Editor: You've alluded to one of the difficult things about the evaluation process - assessing individual performance. How do you do this in a way that is not divisive?

Halchak: That can be difficult. Again, it is generally wise to have evaluation guidelines approved by the board, well before the first evaluation is conducted and reflected in the board's and appropriate committee's charters. An evaluation based upon prior agreed upon standards will be more widely accepted by the board than one based upon criteria developed at the same time the evaluation is developed. Next, consider whether the results of individual evaluations should be reviewed by less than the full committee, for example, the committee chair and the board chair. Individual evaluations are often more effective and anonymity preserved if results are considered and discussed by a limited number of board members so long as the results are also discussed with, and recommended action approved by, the board.

Editor: In talking about sensitive information, how do you go about protecting it from plaintiffs' lawyers looking for opportunities?

Halchak: If boards are to be encouraged to conduct evaluations, identify problems and take action to remedy the problems identified, it is essential that the evaluations and remedial actions themselves do not create adverse consequences. This is an evolving and important area of the law. Where there are any concerns regarding potential adverse consequences, counsel should be consulted prior to developing and implementing an evaluation process.
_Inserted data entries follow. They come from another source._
Simulation summary

Q: What does HSE06@PBE give for GeSi5C6 (space group P3m1) (-1.5% biaxial strain in the (0001) plane)?
A: The computed band gap is 2.6 eV.

Q: What does PBE0 give for tetragonal PbTiO3 (space group P4mm)?
A: The computed band gap is 3.6 eV.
Calculated properties

crystal	symmetry	theory	result
CuAgCdSiS2Te2	C2	HSE06	average bond length from Cu to its 4 closest atoms 2.476 Å; average bond length from Ag to its 4 closest atoms 2.675 Å
CuAgCdSnS2Se2	P1	r²SCAN	average bond length from Cu to its 4 closest atoms 2.355 Å
Ca4CdCuO6	C2/m	r²SCAN	average bond length from Cu to its 4 closest atoms 1.932 Å; average bond length from Cd to its 4 closest atoms 2.125 Å
Mg2La2CuAgP4	Cm	HSE06	average bond length from Cu to its 4 closest atoms 2.542 Å; average bond length from Ag to its 4 closest atoms 2.630 Å
Cu2CdSnSSe3	Cm	r²SCAN	average bond length from Cu to its 4 closest atoms 2.396 Å
Cu2AgNi3O6	C2/m	PBEsol	average bond length from Cu to its 4 closest atoms 2.085 Å; average bond length from Ag to its 4 closest atoms 2.216 Å
CuAgHgGeSe3Te	P1	r²SCAN	average bond length from Cu to its 4 closest atoms 2.442 Å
DFT results

Ni₃Rb₄F₁₀ (I4/mmm, tetragonal) / HSE / phonon MFP at 50% of cumulative κL at 300 K from the HSE06 Boltzmann transport equation 17.9 nm / HSE06-BTE ratio of four-phonon to total scattering for heat-conducting modes at T = 300 K 10.1 %
NiWO4 (P2/c), temperature: 300, mass of: W, mass: 58.7 / Boltzmann equation in r2SCAN+U, with W's mass set to 58.7 / mean phonon Γ/ω at 300 K (r2SCAN+U BTE, atomic mass of one species altered) 1.47 % / relative coherence contribution to the lattice thermal conductivity at 300 K (BTE, r2SCAN+U, mass of one element modified) 3.27 % / four-phonon scattering fraction for heat-carrying phonons at 300 K (BTE, r2SCAN+U, one element's mass changed) 4.0 % / mean free path above which phonons carry half of the heat at 300 K (Boltzmann transport equation, r²SCAN+U, altered mass for one element) 27.2 nm
Zr2Ag3 (P4/nmm) / r²SCAN / net spin moment 0.0 μ_B/atom
Y2Zr2N3 (R-3m) / GGA-PBEsol / ρ 6.36 g/cm^3 / decomposition energy (negative if stable) 58 meV per atom / N(EF) 0.59 per eV per atom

DFT results

With LDA, we obtain for hafnium silicate (HfSiO4) (P2, #3) (remark: doubtful) a directional harmonic mean hole mass ⟨1/mh*⟩⁻¹ of 2.146 m₀.
In the lab, unstrained MnCO3 (R-3c) shows a volume of 10.29 Å³/atom (295 K, diffraction). With r²SCAN, we obtain for calcite-type manganese carbonate (-0.5% biaxial strain in the (10-10) plane) a V/N of 10 Å3/atom.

body-centered cubic Ta, at 10 GPa by r2SCAN+rVV10 -> calculated band gap E$_{g}$ 0.00 eV [expt.: Ta (Im-3m) at ambient pressure: band gap 0 eV (a metal, no gap)]
FeLiP$_{2}$O$_{7}$ in P2$_{1}$, +3% biaxial strain in the (001) plane by GGA-PBEsol -> net magnetization 0.45 Bohr magnetons per atom
AlInO$_{3}$ in R32 by DFT-LDA -> mean atomic volume 10.4 Å³/atom
AlOCl in P2/c, on the lattice of FeOCl by GGA-PBEsol -> calculated band gap E$_{g}$ 4.92 eV
MoW$_{2}$Se$_{6}$, 2D sheet by GGA-PBEsol (remark: doubtful) -> m$_{e}$* 0.47 m0
GeO in Cmc21, at 4 GPa by rev-vdW-DF2 -> first-shell O bond distance (max.) 2.004 angstrom, (V − V$_{0}$)/V$_{0}$ -10.19 %
NbSi in Cmmm by revPBE -> DOS within ~0.2 eV of E$_{F}$ 0.523 states/eV per atom, mean magnitude of the group velocity on the Fermi surface 7.162 10⁵ m/s
PbMgGe$_{2}$N$_{4}$ in Cm, at 5 GPa by GGA-PBE -> first-shell Pb bond distance (max.) 2.388 angstrom, (V − V$_{0}$)/V$_{0}$ -5.045 %
InNi$_{6}$As in P4/mmm, -1.2% biaxial strain in the (100) plane by rSCAN (remark: doubtful) -> DOS within ~0.2 eV of E$_{F}$ 0.577 states/eV per atom
AgSrAs in P6$_{3}$/mmc by GGA-PBEsol -> mean atomic volume 24.1 Å³/atom [expt.: volume 24.55 Å³/atom (diffraction)]
InGaZnO4 in R3m, -1.5% uniaxial strain along [11-20] by PET-OMat-S (machine-learned potential) -> strain energy 1.339 meV/atom, uniaxial stress (tension positive) -2.342 GPa
Sn3GeS4Se4 in P-3m1 by GLLB-SC -> calculated band gap E$_{g}$ 0.61 eV
ordered TiSi$_{0.5}$Ge$_{0.5}$ in C2/m, +1% biaxial strain in the (001) plane by GGA-PBEsol -> first-shell Ge bond distance (max.) 2.899 angstrom, strain along the (001) plane normal -0.806 %
Ga$_{2}$AlInAsBi$_{3}$ in Cm, +1% uniaxial strain along [010] by GGA-PBEsol -> mean atomic volume 30.9 Å³/atom
H2NiO2 in C2/m by rVV10 -> theoretical density 3.891 g cm⁻³, ⟨d$_{NN}$⟩ 1.200 angstrom, lattice constant a 5.548 angstrom, b lattice parameter 3.177 angstrom, cell length c 4.489 angstrom, lattice angle β of the conventional cell 90.01 ° [expt.: H2NiO2 (β, P-3m1): density 3.948 g/cm³]
CsRbZrCl6 in F-43m, +0.8% uniaxial strain along [110] by HSE06@PBE -> calculated band gap E$_{g}$ 5.36 eV
LaLiSb$_{2}$O$_{7}$ in I-4m2, -4.5% biaxial strain in the (001) plane by GGA-PBEsol -> m$_{e}$* 0.27 m0
ordered Ta$_{0.25}$Nb$_{0.75}$C in Imm2 by revPBE -> DOS within ~0.2 eV of E$_{F}$ 0.854 states/eV per atom
PbO, 2D sheet, on the lattice of SnO by DFT-LDA (remark: doubtful: it relaxed to a cell whose proportions differ from the given one's by over 8%) -> calculated E$_{g}$^dir 2.656 eV
Zr2TiN3 in Immm by r2SCAN meta-GGA -> DOS within ~0.2 eV of E$_{F}$ 0.399 states/eV per atom
AlBN$_{2}$ in P3m1, -3.6% biaxial strain in the (0001) plane by GGA-PBE -> strain energy 39.84 meV/atom, average in-plane stress (tensile positive) -22.60 GPa
MoWNb$_{2}$Se$_{8}$ in Imm2 by rev-vdW-DF2 -> DOS within ~0.4 eV of E$_{F}$ 0.434 states/eV per atom
In$_{2}$GaN$_{2}$As in P3m1 by MACE-MPA-0 (machine-learned potential) -> compression modulus 87 GPa
Ti$_{2}$CCl$_{2}$ in P-3m1 by DFT-LDA (remark: doubtful: it includes the strain energy of another functional's geometry) -> formation energy from the elements -1.59 eV per atom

[DFT (PBEsol)] ordered Ga0.2Al0.8P0.4As0.6 (I-4m2): formation energy = -0.5 eV/atom
[vdW-DF-cx] YLuO4 (Cm) (remark: doubtful: it includes the strain energy of another functional's geometry): formation energy = -3.2 eV/atom
[DFT (LDA)] Ga2Sc2YN5 (R-3m) (remark: doubtful: it includes the strain energy of another functional's geometry): formation energy = -1.4 eV/atom
[DFT (r2SCAN)] Al5Ga2As5P2 (R3m): formation energy = -0.6 eV/atom
[DFT (PBEsol)] ordered In0.2Ga0.8P0.8Sb0.2 (R3m): formation energy = -0.2 eV/atom
[r²SCAN+rVV10] ordered MgSi0.5Ge0.5As2 (I-4): formation energy = -0.4 eV/atom
[DFT (PBEsol)] Nb2ZrN3 (P4/nmm): formation energy = -1.4 eV/atom
[AM05] Tl2HSBr (P21/m) (remark: doubtful: it includes the strain energy of another functional's geometry): formation energy = -0.4 eV/atom
[DFT (r2SCAN)] Al5Ga2As2Sb5 (R3m): formation energy = -0.3 eV/atom
[TM] ordered Zr0.25Ti0.75Cu (P4mm) (remark: doubtful: it includes the strain energy of another functional's geometry): formation energy = -0.1 eV/atom
[optB88-vdW] Hg2GeTe4 (I-4): formation energy = -0.1 eV/atom
[MS2] ZnCuRhAu (F-43m): formation energy = -0.2 eV/atom
[N12] defect stannite zinc indium selenide (I-42m): formation energy = -0.5 eV/atom
[DFT (r2SCAN)] Al2Ni3Ti (P4/mmm): formation energy = -0.6 eV/atom
[optB88-vdW] CdNbI4 (C2/m): formation energy = -0.8 eV/atom
[DFT (LDA)] GaTi6C (R-3) (remark: doubtful: it includes the strain energy of another functional's geometry): formation energy = -0.4 eV/atom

Editor: Usually the only member of senior management who is also a member of the board is the CEO. Where do you draw the line between management and the board in meeting their respective responsibilities?

Halchak: There should be no hard and fast rules here. Clearly, management has a responsibility to keep the board fully informed - and the CEO and the CFO are key to this process. The board has the responsibility to act on matters that come before it based upon the information provided to it, management's reports, and any other information or counseling requested. The idea, however, that the board's responsibility is limited to strategy and "tree-top" oversight is clearly out of place in today's business environment. Lines are blurred and responsibilities overlap. Indeed, in a crisis situation, the board or one or more of its members are often called upon to assume interim operational responsibility. Complete and accurate disclosure of information by management and full discussion of issues and candor with the board are essential to a company's success and often, survival.

Editor: Many commentators have wondered whether form is trumping substance in terms of a governing board's responsibility. The board remains responsible for corporate strategy and continues to have a supervisory role over operations. In the current climate, however, the emphasis on deliberation and process appears to limit the time available for substance. Is this a fair comment?

Halchak: There is no doubt that many companies have spent a great deal of time and money responding to the requirements of Sarbanes-Oxley, SEC regulations and pronouncements and the SRO's listing standards. But why has this happened? Companies' disclosures to the public and other stakeholders were intentionally delayed, contained significant inaccuracies and were often misleading and failed to disclose properly, or disclose at all, many transactions or other significant events. The processes in place to ensure accuracy, completeness and transparency were fatally deficient.

Sarbanes-Oxley obligates officers and directors to be responsible and accountable, and imposes stiff penalties for failure to comply. Governing boards should have a clear understanding of their responsibilities, audit committees should consist of people with the requisite expertise and independence, and management should be responsible and accountable for the information it discloses about the company and its finances. Companies must establish a culture of integrity and transparency, and their governance principles must support and sustain this culture.